Prompt 1 |
Answer these from the final research report on turbulence multi-scale interaction.
(a) Which fiscal year does the report cover?
(b) What is the project/area number?
(c) Which research institution is given?
Prompt 2 | List, in order, the six field labels that precede the colons at the start of the bulleted lines in the final research report on turbulence multi-scale interaction.

Excerpt |
★ ★ ★

Turbulence multi-scale interaction based on global stability of unsteady / nonequillibrium flow

2021 Fiscal Year Final Research Report

• Project/Area Number: 19K14880
• Research Category: Grant-in-Aid for Early-Career Scientists
• Allocation Type: Multi-year Fund
• Review Section: Basic Section 19010:Fluid engineering-related
• Research Institution: Tohoku University
• Principal Investigator: Yakeno Aiko 東北大学, 流体科学研究所, 助教 (30634331)

★ ★ ★

The data |
Calculated properties

Crystal; Symmetry; Case; Functional; Remark; Result
monoclinic hafnium(IV) oxide; P21/c; titanium interstitial (Ti_i), charge +3, spin 1/2, about C1 symmetry, nucleus: O with 1 Ti at 1.95 Å and 3 Hf at 2.13 to 2.23 Å, 1.95 Å from the atom with the most spin; r²SCAN on HSE06 geometries; -; "¹⁷O quadrupolar coupling constant CQ -0.69 MHz; Voronoi spin population of the atom 0.046 electrons"
α-cristobalite SiO2(101) with 4.9 single silanols per nm²; -; band of the antisymmetric N-H stretch of NH2 bonded to Mo (one mode per cell) at the reacting site after the step O-MoCl4* + NH3 → O-MoCl3(NH2)* + HCl (earlier: MoCl5 binds at O-H and loses Cl as HCl), 1.6 nm² cell; rev-vdW-DF2; the product may have lower forms; average length of the stretching bonds 1.027 Å
an O vacancy holding one H in amorphous InGaZnO4; -; mean over sites; HSE06 (relaxed in HSE06) + transition-state theory with r²SCAN prefactors; "a learned potential made the glass; not checked against measurements; in r2SCAN it would probably ionise first at some sites"; "log10 of the rate in Hz at 100 °C for the lowest-barrier hop that takes H off a metal and into a hydroxyl, charge +1 -3.5; log10 of the rate in Hz at 250 °C for the lowest-barrier hop that takes H off a metal and into a hydroxyl, charge +1 1.2; log10 of the rate in Hz at 400 °C for the lowest-barrier hop that takes H off a metal and into a hydroxyl, charge +1 3.9"
dissociative electron capture by gaseous RuO2H to give Ru(O)H + O⁻; -; -; ωB97M-V//ωB97X-D3(BJ); "not checked against measurements; unsure, as CCSD(T) disagrees"; thermochemical threshold at 0 K 3.40 eV
loss of F⁻ from gaseous SF4Br⁻ to give SF3Br; -; -; ωB97M-V//ωB97X-D3(BJ); not checked against measurements; dissociation energy (T = 0 K) 3.01 eV
single Cu adatom on Ru(0001) with In in a quarter of its top layer; -; -; transition-state theory on RPBE with PBEsol's prefactor; "not checked against measurements; the added element's arrangement is assumed"; "hop frequency per pathway in the easiest direction at 25 °C 2000 s⁻¹; hop frequency per pathway in the easiest direction at 100 °C 130000 s⁻¹; hop frequency per pathway in the easiest direction at 250 °C 1.6e+07 s⁻¹; hop frequency per pathway in the easiest direction at 400 °C 2.2e+08 s⁻¹"
nitrogen at the (110) twist boundary (Σ3) of bcc molybdenum; -; interstitial, 4.75 solute atoms per nm²; r²SCAN + Landauer transport; "this method missed its lab check on pure metals' clean boundaries; may not be converged"; "ΔRA relative to the clean boundary 0.18 fΩ m²; resistance-area product 0.940 fΩ m²; average reflection probability R 52.1 %; Landauer conductance per unit area 0.5544 ×10¹⁵ S/m²"
reaction step from IrF6* and AlH3* to IrF5* and AlH3F* on the Ir(111) facet; -; -; rev-vdW-DF2; the barrier may be far too high, as the path may not begin at the reactant's lowest pose; "dTS(Ir-F), breaking bond 2.56 Å; TS F···Al distance (bond formation) 3.44 Å; imaginary frequency of the transition state (magnitude, rigid slab) 115 cm^-1; net QTAIM charge on the adsorbate in the transition state -0.43 e; E_ZPE(TS) − E_ZPE(IS) -0.05 eV"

Calculations on MnPtPd2 [P4/mmm] with hybrid DFT (HSE06) (remark: doubtful: it includes the strain energy of another functional's geometry) yield a ΔEf of -0.52 eV atom⁻¹.
Calculations on orthorhombic MoSnS4 [Pmmn, No. 59] with DFT (LDA) yield a ΔEf of -0.65 eV atom⁻¹.
Calculations on orthorhombic perovskite magnesium metagermanate with r2SCAN+D3(BJ) yield a ΔEf of -2.36 eV atom⁻¹. As measured, MgGeO3 (phase not stated) has a formation enthalpy of -1208.3 kJ/mol (298 K).
Calculations on orthorhombic In5GaAs4Sb2 [Pmm2, No. 25] with PET-MAD-S 1.6 (machine-learned potential) yield a ΔEf of -0.31 eV atom⁻¹.
Calculations on Pb3CdSSe3 [P4mm] with vdW-DF2 yield a ΔEf of -0.60 eV atom⁻¹.
Calculations on rhombohedral SrHfF6 [R-3, No. 148] with DFT (PBEsol) yield a ΔEf of -3.91 eV atom⁻¹.
With r2SCAN+D3(BJ), we obtain for Sn3SSe3Te2 [P3m1] a ΔEf of -0.32 eV atom⁻¹.
With RPA@r2SCAN, we obtain for rhombohedral AlSBr [R3m, No. 160] a ΔEf of -1.43 eV atom⁻¹.
With vdW-DF-C09, we obtain for trigonal Pt2PdMn3 [P3m1, No. 156] (magnetic ordering: ferromagnetic) (remark: doubtful: it includes the strain energy of another functional's geometry) a ΔEf of 0.08 eV atom⁻¹.
With DFT (PBEsol), we obtain for monoclinic Ni2Ti3O8 [C2/m, No. 12] a ΔEf of -2.32 eV atom⁻¹.
With hybrid DFT (HSE06), we obtain for rhombohedral Hf7Co6 [R-3m, No. 166] a ΔEf of 0.03 eV atom⁻¹.
With BLYP, we obtain for rhombohedral Sc4AgNi2Zn [R-3m, No. 166] (remark: doubtful: it includes the strain energy of another functional's geometry) a ΔEf of -0.42 eV atom⁻¹.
{"formula": "niobium monophosphide (NbP)", "sg": "Pnma, orthorhombic", "case": "lattice fixed to that of WP", "xc": "DFT-r2SCAN", "remark": "without LO-TO splitting", "top optical phonon [cm-1]": 449, "expt.": "unstrained NbP (non-centrosymmetric body-centred tetragonal (NbAs type), I41md): highest zone-centre phonon = 389.2 cm⁻¹ (single crystal, 300 K, polarized micro-Raman)"}
{"formula": "In₄Ga₂P₃As₃", "sg": "P3m1, trigonal", "case": "under 2 GPa", "xc": "DFT-r2SCAN", "remark": "without LO-TO splitting", "top optical phonon [cm-1]": 376}
{"formula": "indium gallium phosphide (InGa₆P₇)", "sg": "I4̄m2, tetragonal", "xc": "DFT-PBEsol", "remark": "without LO-TO splitting", "top optical phonon [cm-1]": 379}
{"formula": "In₄SSe", "sg": "C2/m, monoclinic", "xc": "rVV10", "remark": "without LO-TO splitting", "top optical phonon [cm-1]": 156}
formula, symmetry, case, theory, remark, result
In5Sn, "R32, No. 155", "+2% (0001) biaxial strain, out-of-plane dimension fixed", GGA-PBEsol, doubtful, energy relative to the unstrained cell 5.542 meV/atom
GeSiO4, Cmmm, -2% uniaxial strain along [001], PET-OMat-S (machine-learned potential), -, "energy relative to the unstrained cell 5.356 meV/atom; uniaxial stress, positive in tension -9.813 GPa"
GeMgO6SiZn, "R3, No. 146", +3% (0001) biaxial strain, rigid-ion Morse (force field), -, "energy relative to the unstrained cell 24.99 meV/atom; mean in-plane stress, positive in tension 13.45 GPa"
stishovite (SiO2), P42/mnm, -2.4% uniaxial strain along [110], GGA-PBEsol, -, "energy relative to the unstrained cell 9.020 meV/atom; uniaxial stress, positive in tension -15.21 GPa"
carborundum (SiC), "P3m1, No. 156", "+1.5% (0001) biaxial strain, out-of-plane dimension fixed", EDIP (force field), -, "energy relative to the unstrained cell 8.163 meV/atom; mean in-plane stress, positive in tension 8.251 GPa"
ordered Sc0.75Al0.25N, "R-3m, No. 166", -0.75% (10-10) biaxial strain, PET-MAD-S 1.6+D3(BJ) (machine-learned potential), -, "energy relative to the unstrained cell 1.897 meV/atom; mean in-plane stress, positive in tension -3.955 GPa"
Cd2HgMg2Se5, "P3m1, No. 156", +1.5% (11-20) biaxial strain, MACE-MPA-0 (machine-learned potential), -, "energy relative to the unstrained cell 2.542 meV/atom; mean in-plane stress, positive in tension 0.940 GPa"
BiCl6Li, "R-3, No. 148", "ε = +2% along [0001], all other strain components zero", GGA-PBE, -, "energy relative to the unstrained cell 0.609 meV/atom; uniaxial stress, positive in tension 0.510 GPa"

★ ★ ★

Solution 1 |
(a) 2021
(b) 19K14880
(c) Tohoku University

Solution 2 |
Project/Area Number
Research Category
Allocation Type
Review Section
Research Institution
Principal Investigator